At one point Sam asked about the Our Father. When the actor learned that it was a prayer taught by Jesus to his disciples, he asked me to dissect it for him, line by line. We talked about its underlying structure--beginning with its traditional praise to God, the expression of hope for God's "kingdom," petition for one's daily needs, a desire for forgiveness and an offer of forgiveness for others. Each phrase provoked more questions from Sam. For all his lack of formal religious training, some of the actor's queries would challenge even the best theologians. "I want to go back to something you just said: Thy kingdom come. Your kingdom come? Does that mean I'm coming to your kingdom in heaven, or is heaven coming to me?"
Late in the afternoon, to give Sam a flavor of the style of Jesus's preaching, I read aloud some well-known Gospel passages, including the Sermon on the Mount: "Blessed are the poor in spirit..." For after we had dipped into random passages from the Bible, we started to focus on what the actor was most interested in for the purposes of the new play: the story of Jesus and Nazareth and the man who had betrayed him.
As it happens, the study of what contemporary theologians term the "historical Jesus" has long been an avocation for me. This branch of New Testament scholarship uses modern scholarly methods--like archeology, text criticism and research into the social and cultural life of first-century Palestine--to understand Jesus of Nazareth and his circle of disciples. Almost twenty years ago, when I entered the Jesuit novitiate, I was given a slim book called Jesus Before Christianity, by a Dominican priest named Albert Nolan. In his book Nolan describes daily life in ancient Galilee, Jewish practices and beliefs at the time of Jesus, and the real-world events that lay behind some of Jesus's most famous stories and parables. Nolan's fascinating study launched me on a quest to read as much as I could about the "Jesus of history."
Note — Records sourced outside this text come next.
compound  functional  cell volume per atom [Å³/atom]  experiment
marcasite-type As2Os  PET-MAD-S 1.6 (machine-learned potential)  17.2  volume = 16.66 Å³/atom (298 K, diffraction)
Computed values

In1 Mn2 O7 Y1 (Imma); HSEsol; calculated band gap: 2.73 eV
naldrettite (Pd₂Sb); HSEsol; calculated band gap: 0.00 eV
C₅H₅NTe₃ (P-1), pressurized to 4.5 GPa; HSE06+D3(BJ); calculated band gap: 0.61 eV
N2 S6 V1 (R3); HSE06+D3(BJ); calculated band gap: 0.00 eV
Ru2As2TeSe (P-1); WC; calculated band gap: 0.71 eV
Nb3 Se8 Zr1 (R-3m), biaxially strained by +2.4% in the (0001) plane, cell otherwise fixed; r²SCAN+rVV10; calculated band gap: 0.00 eV
ordered PbCd₂Se₁.₅Te₁.₅ (Cm), pressurized to 3 GPa; B3PW91; calculated band gap: 1.83 eV
Br1 Cd1 Cl2 Rb1 (P4/mmm), +1% uniaxial strain parallel to [001]; PBEsol; calculated band gap: 1.30 eV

Calculated properties

Task: estimate the PBEsol result for the (001) surface plane of Au$_2$Ag$_3$ (space group Immm, orthorhombic) (14.3 Å thick layer).
Answer: calculated band gap 0.0 eV

Q: What does PBEsol give for Cu$_2$ZrSSeTe (space group C2/m, monoclinic) (remark: without LO-TO splitting)?
A: The top optical phonon is 319 cm-1.

Q: What does MS2 give for a freestanding sheet of ordered HfSTe$_{0.5}$Se$_{0.5}$ (remark: doubtful: it includes the strain energy of another functional's geometry)?
A: The energy of mixing from HfSTe and HfSSe as such sheets is 2.364 meV/atom.

Q: What does LDA give for K$_2$Mg$_2$AsBi (space group P4mm, tetragonal)?
A: The calculated band gap is 0.7 eV.

Q: What does mBEEF give for the (11$\bar{2}$0) surface plane of Y$_2$SnN (space group R$\bar{3}$m, rhombohedral) (7.0 Å thick layer) (remark: doubtful: it includes the strain energy of another functional's geometry)?
A: The surface energy is 1.1 J/m2.

Q: What does HSE06 give for AlB7P6As2 (space group P3m1)?
A: The density of states within about 0.4 eV of the Fermi level is 0.118 states/eV per atom.

Q: What does PET-OMAD-S (machine-learned potential) give for ordered Ge$_{0.5}$Si$_{0.5}$C (space group Ama2, orthorhombic) (remark: doubtful: it relaxed to a cell whose proportions differ from the given one's by over 8%)?
A: The volume is 14 Å³/atom.

Q: What does HSE06 give for the (100) surface of RbCaCl3 (space group P4/mbm) (7.4 Å film)?
A: The ionization energy is 7.9 eV.

Q: What does v2-sregTM give for ZnCdGePbAs$_4$ (space group C2, monoclinic)?
A: The calculated band gap is 0.0 eV.

Task: estimate the PBEsol result for the (11-20) surface of ZrNb2WN4 (space group P3m1) (7.4 Å film).
Answer: surface energy 2.4 J/m2

Task: estimate the LDA result for a Pt dopant on an Ir site (4-fold site) in Mg2Ir5CuB2 (space group P4/mbm) (sublattice concentration 1/20) (remark: doubtful: it includes the strain energy of another functional's geometry).
Answer: substitution energy -0.2 eV

Task: estimate the HSE06 result for a gold atom occupying a copper lattice site in ZrCo$_4$Cu (space group F$\bar{4}$3m, cubic) (1 out of 4).
Answer: density of states within about 0.4 eV of the Fermi level 0.406 states/eV per atom, spin polarisation near the Fermi level -12.44 %, net spin moment of the cell 26.31 μB and largest spin moment on one atom 1.998 μB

First-principles data

LiCuS in P-6m2 by PBEsol => computed VBM–CBM gap 0.00 eV; vs experiment: LiCuS (phase not stated): optical gap 2.5 eV (assuming forbidden direct transition, sputtered film, optical transmission and reflection)
EuLiSF in P4/nmm by HSE06 => computed VBM–CBM gap 2.55 eV
HgTl2PbCl4 in C2/m by PBE0+SOC => computed VBM–CBM gap 3.22 eV
WN2 in Fd-3m by sX-LDA => computed VBM–CBM gap 0.97 eV
HfZr3Zn2N2 in Cm by HSE06 => computed VBM–CBM gap 0.00 eV
BaCaMg in I4mm, +1% (110) biaxial strain by MS1 => computed VBM–CBM gap 0.00 eV
delafossite CuAlO$_2$ in R$\bar{3}$m by HSE03 => computed VBM–CBM gap 3.21 eV
MgBiO$_3$ in R$\bar{3}$ by HISS => computed VBM–CBM gap 2.72 eV
Cu$_2$InGaTe$_4$ in I$\bar{4}$2m, +1.5% (001) biaxial strain by WC => computed VBM–CBM gap 0.00 eV; vs experiment: Cu2InGaTe4 (alloy, I-42d): band gap 1.27 eV (film, optical absorption)
NbSi$_5$C$_4$Ge$_2$ in P3m1 by HSE06 => computed VBM–CBM gap 0.00 eV
BaAs$_2$Sb in C2/m by HSE06 => computed VBM–CBM gap 0.69 eV
MgGaAlSeSTe$_2$ in P1, +1.5% (010) biaxial strain by PBEsol => computed VBM–CBM gap 1.72 eV
TaMoN$_2$ in Pmn2$_1$ by LAK => computed VBM–CBM gap 0.00 eV
YScIn$_2$N$_4$ in Pmm2, uniaxial [001] strain of -1% by DD-RSH-CAM => computed VBM–CBM gap 2.47 eV
YGa$_2$Si$_2$ in C2/m by LDA+SOC => computed VBM–CBM gap 0.00 eV
Fe3Si in Fm-3m by rMS-RPBEl => computed VBM–CBM gap 0.00 eV; vs experiment: band gap 0 eV (metallic, no gap)
CuInSiS4 in I-4 by MS0 => computed VBM–CBM gap 1.83 eV
AcCuF6 in C2/m, at 10 GPa by PBEsol => computed VBM–CBM gap 0.88 eV
MgPdCuGa in F$\bar{4}$3m by LDA (VWN) => computed VBM–CBM gap 0.00 eV
TaP in Pnma by GAM (remark: doubtful: it relaxed to a cell whose proportions differ from the given one's by over 8%) => computed VBM–CBM gap 0.00 eV; vs experiment: TaP (I41md): band gap 0 eV (metallic, no gap)
AgCuCdSiTe$_4$ in I$\bar{4}$, +2% (110) biaxial strain by mBEEF => computed VBM–CBM gap 0.54 eV
NbIn$_2$ in P4/mmm by HSE06 => computed VBM–CBM gap 0.00 eV
Nb$_2$PdSi$_2$ in Immm, uniaxial [100] strain of +0.75% by HSE06 => computed VBM–CBM gap 0.00 eV
NaCl-type CrC by WC => computed VBM–CBM gap 0.00 eV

DFT results

Calculations on C7H12N2O3 (space group P-1) with r²SCAN+rVV10 yield a heat of formation of -0.4 eV atom⁻¹.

DFT results

At the HSE06@PBE level, AuSi₂N₃ (Cmc2₁) (+2.4% biaxial (100) strain at constant perpendicular cell length) shows a computed bandgap energy of 2.7 eV.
DFT results

When cubic AgLaMg2 (F-43m, No. 216) is calculated with SevenNet-l3i5 (machine-learned potential) (remark: without LO-TO splitting), the highest Γ-point phonon frequency is 201 cm-1. When tetragonal CaMg2Zn3 (P4/mmm, No. 123) is calculated with optPBE-vdW (remark: without LO-TO splitting), the highest Γ-point phonon frequency is 224 cm-1. When HgGaBr4 (P-1) (at 1.5 GPa) is calculated with PET-MAD-S 1.6+D3(BJ) (machine-learned potential) (remark: without LO-TO splitting), the highest Γ-point phonon frequency is 295 cm-1. We ran r²SCAN+D3(BJ) on fluorite-type strontium chloride (Fm-3m, No. 225) (-2.4% [110] uniaxial strain, lateral dimensions fixed) (remark: without LO-TO splitting) and found that its highest Γ-point phonon frequency is 199 cm-1. When orthorhombic As2GaIn (Pmm2, No. 25) is calculated with DFT (PBEsol) (remark: without LO-TO splitting), the highest Γ-point phonon frequency is 196 cm-1. When B2 CoGa is calculated with HSE06 hybrid DFT (remark: without LO-TO splitting), the highest Γ-point phonon frequency is 241 cm-1. When B2PAs (P-4m2) (+4.5% shear strain between [100] and [001]) is calculated with r2SCAN meta-GGA (remark: without LO-TO splitting), the highest Γ-point phonon frequency is 789 cm-1. When orthorhombic AuClRb2 (Cmcm, No. 63) (-1.2% [010] uniaxial strain) is calculated with DFT (PBEsol) (remark: without LO-TO splitting), the highest Γ-point phonon frequency is 155 cm-1. When Pt5Al (Cmmm) is calculated with r2SCAN meta-GGA (remark: without LO-TO splitting), the highest Γ-point phonon frequency is 245 cm-1. We ran r2SCAN meta-GGA on rhombohedral Hg4Se3Te (R3m, No. 160) (biaxially strained by -1.2% in the (11-20) plane) (remark: without LO-TO splitting) and found that its highest Γ-point phonon frequency is 174 cm-1. We ran rVV10 on rhombohedral AlEu2Ga (R3m, No. 160) (remark: without LO-TO splitting) and found that its highest Γ-point phonon frequency is 284 cm-1. We ran DFT (PBEsol) on tetragonal RuZr4 (I4/m, No. 87) (remark: without LO-TO splitting) and found that its highest Γ-point phonon frequency is 212 cm-1. When SrLaPSe (R3m) (-0.8% biaxial strain in the (0001) plane) is calculated with r2SCAN meta-GGA (remark: without LO-TO splitting), the highest Γ-point phonon frequency is 249 cm-1. We ran PET-OMat-S (machine-learned potential) on trigonal Al2CuPt3Y2 (P3m1, No. 156) (remark: without LO-TO splitting) and found that its highest Γ-point phonon frequency is 299 cm-1. We ran rVV10 on orthorhombic GaInO3 (Cmc21, No. 36) (-0.75% [100] uniaxial strain) (remark: without LO-TO splitting) and found that its highest Γ-point phonon frequency is 671 cm-1. We ran r2SCAN meta-GGA on Ga2S2Se (I41md) (remark: without LO-TO splitting) and found that its highest Γ-point phonon frequency is 395 cm-1.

Q: What does r²SCAN with independent particles and HSE06's gap give for Ti₅MgAs₂O₁₆ in Cmmm?
A: The IPA optical dielectric constant is 5.11, the Abbe value is 19.6, the spread in the absorption edge across light polarizations is 0.19 eV and the optical absorption coefficient α at 589 nm is 0.00 per μm.

Q: What does r²SCAN with independent particles and HSE06's gap give for Cu2MoTe4 in I-42m (gap: HSE06, wavelength: 589, thickness: 500)?
A: The IPA optical dielectric constant is 11.80.

Task: estimate the r²SCAN+rVV10 with independent particles and HSE06's gap result for tin selenohypodiphosphate in P2₁/c.
Answer: IPA optical dielectric constant 9.91, spread in the absorption edge across light polarizations 0.35 eV, photovoltaic efficiency limit for an absorber thickness of 500 nm 19.3 % and optical absorption coefficient α at 589 nm 1.84 per μm

Task: estimate the r²SCAN with independent particles and HSE06's gap result for Mo2Sb3O9(BO3) in P1.
Answer: IPA optical dielectric constant 4.60, Abbe value 14.5, spread in the absorption edge across light polarizations 0.27 eV, photovoltaic efficiency limit for an absorber thickness of 500 nm 2.4 % and optical absorption coefficient α at 589 nm 0.00 per μm

Task: estimate the r²SCAN+rVV10 with independent particles and HSE06's gap result for BaP₂ in P2₁/c.
Answer: IPA optical dielectric constant 9.35, spread in the absorption edge across light polarizations 0.50 eV, photovoltaic efficiency limit for an absorber thickness of 500 nm 25.5 % and optical absorption coefficient α at 589 nm 15.76 per μm

Q: What does r²SCAN+rVV10 with independent particles and HSE06's gap give for CsAgO2 in Cmcm?
A: The IPA optical dielectric constant is 3.93, the Abbe value is 11.5, the spread in the absorption edge across light polarizations is 0.20 eV, the photovoltaic efficiency limit for an absorber thickness of 500 nm is 2.8 % and the optical absorption coefficient α at 589 nm is 0.00 per μm.

Q: What does r²SCAN with independent particles and r²SCAN's gap give for HfHgF₆ in I4/m (gap: own, wavelength: 589, thickness: 500)?
A: The IPA optical dielectric constant is 2.28.

Task: estimate the r²SCAN+rVV10 with independent particles and HSE06's gap result for lithium magnesium nitride in Pnma.
Answer: IPA optical dielectric constant 4.32, Abbe value 18.5, spread in the absorption edge across light polarizations 0.08 eV, photovoltaic efficiency limit for an absorber thickness of 500 nm 0.8 % and optical absorption coefficient α at 589 nm 0.00 per μm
Calculated properties

r2SCAN run on nickel monoaluminide (NiAl) (No. 221), Hf impurity, rich limits set by the pure elements or spontaneous vacancies, ignoring other compounds (remark: this method missed its lab check; this route is in doubt) finished: activation energy for Ni-vacancy-mediated diffusion at equilibrium under Ni-rich conditions, referenced to the most stable site = 6.75 eV, equilibrium activation energy Q for diffusion via Al vacancies in the Ni-rich limit, measured from its lowest-energy site = 2.74 eV, equilibrium activation energy Q for diffusion via Ni vacancies in the Al-rich limit, measured from its lowest-energy site = 3.58 eV, activation energy for Al-vacancy-mediated diffusion at equilibrium under Al-rich conditions, referenced to the most stable site = 3.80 eV
RPBE on r2SCAN geometries run on NiSi (Pnma), dissolved W, rich limits set by the pure elements or spontaneous vacancies, ignoring other compounds (remark: the same calculation in r2SCAN missed its lab check) finished: activation energy for Ni-vacancy-mediated diffusion at equilibrium under Ni-rich conditions, referenced to the most stable site = 3.91 eV, equilibrium activation energy Q for diffusion via Ni vacancies in the Si-rich limit, measured from its lowest-energy site = 2.98 eV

DFT results

HSE06 hybrid DFT predicts that CaAl2TiO6 [R3] has a computed smallest direct gap of 4.976 eV.
HSE06 hybrid DFT predicts that Tl2HSI [P4mm] has a computed smallest direct gap of 2.335 eV and a hole mass (harmonic mean over directions) of 0.433 m_e.
GW (G0W0 from PBEsol) predicts that ZrO2 [P42/nmc] (+2% biaxial strain in the (100) plane, other dimensions held) has a computed smallest direct gap of 5.706 eV. When ZrO2 (tetragonal, P42/nmc) is measured, the smallest direct gap is 5.87 eV (film, nanostructure, 5 nm layers in Al2O3 nanolaminate, Al2O3 absorption subtracted, optical transmission and reflection).
DD-r2SCANH predicts that ScAl2N3 [I-4m2] (P = 2.5 GPa) has a computed smallest direct gap of 4.167 eV.
DD-RSH-CAM gives Sn3MgO4 [Amm2] (+4.5% shear strain between [010] and [100]) a computed smallest direct gap of 3.330 eV.
DFT (PBEsol) gives Sr2ScNbO6 [Fm-3m] (on the lattice of Sr2AlNbO6) a computed smallest direct gap of 2.941 eV.
r2SCAN meta-GGA predicts that pyrite-type GeN2 [Pa-3] (P = 15 GPa) has a computed smallest direct gap of 4.063 eV.
evGW0@r2SCAN predicts that In4GaP4Sb [Imm2] has a computed smallest direct gap of 0.854 eV.
PBE0 gives SnPtS4 [P-3m1] (P = 2 GPa) a computed smallest direct gap of 2.772 eV.
r2SCAN meta-GGA gives MgZnGeO4 [Imma] (with the lattice vectors of MgZnSnO4) a computed smallest direct gap of 2.452 eV.
optB88-vdW predicts that K3Zn2F7 [I4/mmm] (+1.6% biaxial strain in the (100) plane) has a computed smallest direct gap of 5.311 eV.
HSE06 hybrid DFT gives AlB4P4Sb [Imm2] (remark: doubtful) a computed smallest direct gap of 0.430 eV.
DD-RSH-CAM predicts that H4PbNCl3 [R3] has a computed smallest direct gap of 5.084 eV.
rVV10 gives AuPS2 [Pm] a computed smallest direct gap of 0.662 eV.
HSE06 hybrid DFT gives Y3Sc2GaN6 [P4/mmm] a computed smallest direct gap of 1.185 eV.
HISS gives Cu2ZnSiSe2Te2 [Fmm2] (+1% uniaxial strain along [001]) a computed smallest direct gap of 1.398 eV, an energy relative to the unstrained cell of 0.394 meV/atom and a uniaxial stress, positive in tension of 0.539 GPa.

Simulation summary

Within DFT (r2SCAN), Hf2TiVO8 (Pmmm) is found to have a lattice parameter a of 3.111 Å, a b-axis length of 6.568 Å and a unit-cell parameter c of 6.651 Å.

Within DFT (r2SCAN), a cadmium dopant on a zinc site (CdZn) in ilmenite-type zinc metasilicate (R-3, No. 148) (site fraction 1/8) is found to have a lattice parameter a of 4.768 Å, a unit-cell parameter c of 13.96 Å, a doped-site bond distance d_avg, averaged over the 3 nearest neighbours of 2.120 Å and a relative variation of the volume per atom of 2.176 %.

tetragonal WCr2PtN (P4/mmm, No. 123) was studied in DFT (PBEsol), where its lattice parameter a equals 3.856 Å and its unit-cell parameter c equals 4.005 Å.

An antimony dopant on a sulfur site (SbS) (site 1 of 2) in rhombohedral HgZn5S4Te2 (R3, No. 146) (site fraction 1/8) was studied in DFT (r2SCAN), where its lattice parameter a equals 7.071 Å, its unit-cell parameter c equals 20.10 Å, its doped-site bond distance d_avg, averaged over the 4 nearest neighbours equals 2.618 Å and its relative variation of the volume per atom equals 3.064 %.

At the PBE level, Ni3Al2Sb2 [Cm] (+1.2% shear strain between [001] and [010]) shows a mean nearest-neighbor separation of 2.498 Å, a shortest Al nearest-neighbour distance of 2.458 Å and a longest Al–X distance (X = first-shell neighbor) of 3.185 Å.
At the PBEsol level, K2NiF4-type potassium tetrafluorocobaltate(II) shows a V/N of 15.0 Å3/atom.
According to SCAN, Cu1 Ge3 Te4 [Cmmm] (remark: doubtful: it includes the strain energy of another functional's geometry) has a heat of formation of 0.00 eV/atom.
At the vdW-DF-cx level, Ga4 Pb1 Si1 [R3m] shows a density of states N(E) averaged over approximately E_F ± 0.2 eV of 0.441 states/eV per atom.
At the r2SCAN level, Al1 La2 O6 Y1 [C2/m] shows a CBM effective mass of 1.17 m_0.
According to r2SCAN, Hf1 Nb1 O6 Sr2 [P4/mmm] has a density of states N(E) averaged over approximately E_F ± 0.2 eV of 0.274 states/eV per atom.
At the rigid-ion Morse (force field) level, cubic calcium zirconate [Pm3̄m] shows a V/N of 14.0 Å3/atom. Experiment gives CaZrO3 (Pm-3m) a volume of 12.99 Å³/atom (diffraction).
At the r2SCAN level, a two-dimensional crystal of cadmium iodide shows a calculated bandgap energy of 2.93 eV.
At the PW91 level, neodymium cuprate [I4/mmm] shows a total magnetic moment per atom of 0.82 μB/atom.
At the MS2 level, Ba1 Hg1 [Pm3̄m] shows a density of states N(E) averaged over approximately E_F ± 0.2 eV of 0.736 states/eV per atom and a ⟨v_F⟩ of 6.309 10⁵ m/s.
According to LDA, In1 Mo3 Te3 [P6₃/m] (+2% uniaxial strain along [11-20]) has a V/N of 24.5 Å3/atom.
At the PBEsol level, Na2SrGeS4 [I-42m] (-1.5% uniaxial strain along [001]) shows a calculated bandgap energy of 2.46 eV. In the lab, unstrained Na2SrGeS4 (R3c) shows a band gap of 3.8 eV (powder, optical absorption edge).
Computed values

We ran DD-PBE0 on HSE06 geometries on the vacancy–phosphorus complex (V_{Si}–P_{Si}) in zinc-blende SiGe (an ordered alloy, charge 0, spin 1/2, about C1 symmetry, nucleus: Ge with 3 Si at 2.42 to 2.50 Å, 3.64 Å from the atom with the most spin) (remark: the ground state is unsure; the isotropic part lacks core polarization) and found that its ⁷³Ge isotropic HF parameter a is -29.1 MHz and its uniaxial part (A∥ − A_iso)/2 of the Ge-73 hyperfine tensor is -2.13 MHz.

We ran DD-PBE0 on HSE06 geometries on N on O's site next to a vacancy of O in rutile GeO2 in P42/mnm (charge +2, spin 1/2, about C2v symmetry, nucleus: Ge with 4 O at 1.76 to 1.88 Å and 1 N at 1.86 Å, 1.86 Å from the atom with the most spin, mean of 2 alike) (remark: the isotropic part lacks core polarization) and found that its ⁷³Ge isotropic HF parameter a is 22.3 MHz and its uniaxial part (A∥ − A_iso)/2 of the Ge-73 hyperfine tensor is 0.49 MHz.

We ran DD-PBE0 on HSE06 geometries on the oxygen–vacancy complex (O_{i}–V_{Ge}) in diamond-cubic germanium in Fd-3m (at the measured lattice, charge -1, spin 1/2, about Cs symmetry, nucleus: Ge with 4 Ge at 2.45 to 2.49 Å, 4.3 Å from the atom with the most spin) (remark: probably depends on the cell's size; sensitive to the k-mesh; the isotropic part lacks core polarization) and found that its ⁷³Ge isotropic HF parameter a is -14.4 MHz and its uniaxial part (A∥ − A_iso)/2 of the Ge-73 hyperfine tensor is -1.60 MHz.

formula  case  theory  remark  oxygen-17 quadrupolar coupling C_Q [MHz]
amorphous form of InGaZnO4  O atom (bonded to 1 In and 2 Zn; 3.45 Å from the defect) at an O vacancy (charge +2; the missing O was bonded to 1 In and 3 Zn; nearest metals Zn at 2.0 Å, Zn at 2.1 Å, In at 2.3 Å, Zn at 2.6 Å and In at 3.2 Å)  HSE06 on r2SCAN geometries  such values missed their lab check; a learned potential made the glass  -0.95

CNb, thin film exposing the (001) face, ca. 11 Å thick; DFT (PBEsol); density of states within about 0.2 eV of the Fermi level 0.370 states/eV per atom
wurtzite MgTe [P6₃mc, No. 186]; DFT (PBE); lattice constant a 4.608 Å; lattice constant c 7.498 Å [observed: a = 4.529, c = 7.345 Å (wurtzite)]
ordered SnGe₀.₅Si₁.₅N₄ [Imm2, No. 44], gallium incorporated on the silicon sublattice (4-fold site), 1/6 substitution; PBE+D3(BJ); theoretical widest gap near the Fermi level 1.124 eV; theoretical gap between filled and empty levels 0.000 eV
ordered Ga₀.₂₅Al₀.₇₅As₀.₇₅Sb₀.₂₅ (010) surface [Cm, No. 8], 10.2 Å thick film; PBE+D3(BJ) (remark: doubtful: it includes the strain energy of another functional's geometry); surface energy 0.85 J/m2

Crystal & Symmetry & Functional & 400–700 nm absorption cross section per volume of a sphere in water in the small-particle limit [μm²/μm³] & 700–1350 nm absorption cross section per volume of a sphere in water in the small-particle limit [μm²/μm³] \\
\hline
AgPt$_{2}$Ca$_{3}$ & P4/mmm & r²SCAN & 34 & 3.9 \\
SnCu$_{4}$Ca$_{2}$Sb$_{3}$ & P$\bar{4}$m2 & r²SCAN & 12 & 8.1 \\
YLa$_{2}$As$_{3}$ & I4/mmm & r2SCAN+rVV10 & 10 & 4.3 \\
Pd$_{2}$SrBa$_{2}$ & P4/mbm & r²SCAN & 23 & 7.2 \\
Zn$_{5}$Zr$_{3}$ & Amm2 & r²SCAN & 14 & 4.3 \\
AlGaAu$_{5}$ & Imma & r²SCAN & 18 & 2.1 \\
CuPtLa$_{2}$As$_{2}$O$_{2}$ & P$\bar{4}$m2 & r²SCAN & 7.3 & 16 \\
Al$_{3}$Ca$_{2}$Si & R$\bar{3}$m & r²SCAN & 15 & 5.0 \\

The more Sam and I talked, the more enthusiastic I grew about the play. And happily, the actor proved an open and self-effacing fellow.
Sam was interested in learning everything he could about his character, and I could see how important this kind of preparation was for him. Almost a year after "Judas" closed he started to research another role--as a fundamentalist Christian who ends up murdering his wife--and asked if I could accompany him to a Pentecostal service in Manhattan. "What's with all these religious roles I'm getting?" he asked. But for now Sam would give me a real run for my money with a barrage of questions over the next few months: What was life like for the apostles? What do we know about Judas Iscariot? Why did he betray Jesus? Could Jesus have forgiven him? Sam's curiosity astounded me.
When I mentioned this to a Jesuit friend, he said, "Aren't you glad you paid attention in your New Testament classes?"
Then he paused and said, "What do you know about Judas anyway?"